Not long ago, an overseas acquaintance inquired about what sorts of criteria a health or sports beverage drink company ought to consider when determining to outsource production or not. Well, this is a very good question no doubt, and I’d say there are several concerns such as; proprietary information, trust, supply chain food safety, and ability to actually deliver on time and as promised. Okay so, let’s explore some of these factors for a moment shall we? Now then, here are the questions I was asked to comment on:
A- What criteria should be used to choose an outsourced manufacturer?
B- If the company is only offering one product in its line is GMP a primary concern?
C- Can the recipe and proprietary information be protected if the product is outsourced?
As we get into the meat of this discussion you can see how critical all these things are from a business standpoint right? Let me give you some of my thoughts on these 3 questions above in greater detail to give you a better understanding if I might.
A- Supply Chain Trust, Cost, and Safety. Consider reliable fresh water supply, filters. This would preclude some cities in many East Asia areas. Also, corruption, cheating, and Six Sigma attention to details – is crucial, further I’d be weary of their vendors too. Remember Pierre Water fiasco, or the sports drink “Arginine Extreme” and Jessica Hardy the swimmer. Reputation to the consumer is paramount, so is food safety, especially to consumers in modernized nations.
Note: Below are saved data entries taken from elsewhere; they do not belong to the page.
Machine-learning estimates for known or invented materials:

We ran ML-r2SCAN with HSE06 band edges on a vacancy on the Ag sublattice in AgHg2InS4 in I-42m, No. 121 (remark: further charges may be stable) and found that its transition level above valence band (0/-1) is 0.04 eV.

We ran ML-PBE0 on B on Mg's site in MgO in Fm-3m (remark: further charges may be stable) and found that its transition level above valence band (0/-1) is 6.84 eV.

We ran ML-r2SCAN with HSE06 band edges on interstitial Nb in LiNb3O8 (lithium triniobate) in P21/c, No. 14 (remark: further charges may be stable) and found that its transition level above valence band (0/-1) is 4.13 eV.

We ran ML-r2SCAN+rVV10 with HSE06 band edges on a La dopant on a Ba site in Ba3P2Se8 in P21/c, No. 14 (remark: further charges may be stable) and found that its transition level above valence band (0/-1) is 1.72 eV.

We ran ML-r2SCAN with HSE06 band edges on a Se dopant on an O site in Li2HP3O9 in P1, No. 1 (remark: further charges may be stable) and found that its transition level above valence band (0/-1) is 5.80 eV.

When a vacancy on the F sublattice in AgPdF4 in P-1, No. 2 is calculated with ML-DFT-HSE06 (remark: further charges may be stable), the transition level above valence band (0/-1) is 1.55 eV.

We ran ML-r2SCAN+rVV10 with HSE06 band edges on a N dopant on an O site in Mg2Cd2Se3O in Pmn21, No. 31 (remark: further charges may be stable) and found that its transition level above valence band (0/-1) is 0.94 eV.

When a Si dopant on a Ra site in Ra2HfS4 in I4/mmm, No. 139 is calculated with ML-DFT-HSE06 (remark: further charges may be stable), the transition level above valence band (0/-1) is 1.97 eV.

Regarding “cost” we must also realize that it only makes sense to outsource while the product demand is small, once demand is large the economies of scale may change the cost-benefits to in-house production. However, a vendor making your product losing the account may steal the ingredients and sell it under a different name or sell it to your competitors in the markets you are selling into.
Think about the quality control and careful care in secrecy to Pepsi’s recipes. Trust is a serious issue. Of course, McDonalds carried the same potato supplier for 40-years, which worked out good for them. Manufacturing in China has challenges, and in the EU or USA costs are prime factors. Turkey has been considered a nice place to manufacture, but inflation there is a problem. South America is decent – Peru, Brazil, Chile?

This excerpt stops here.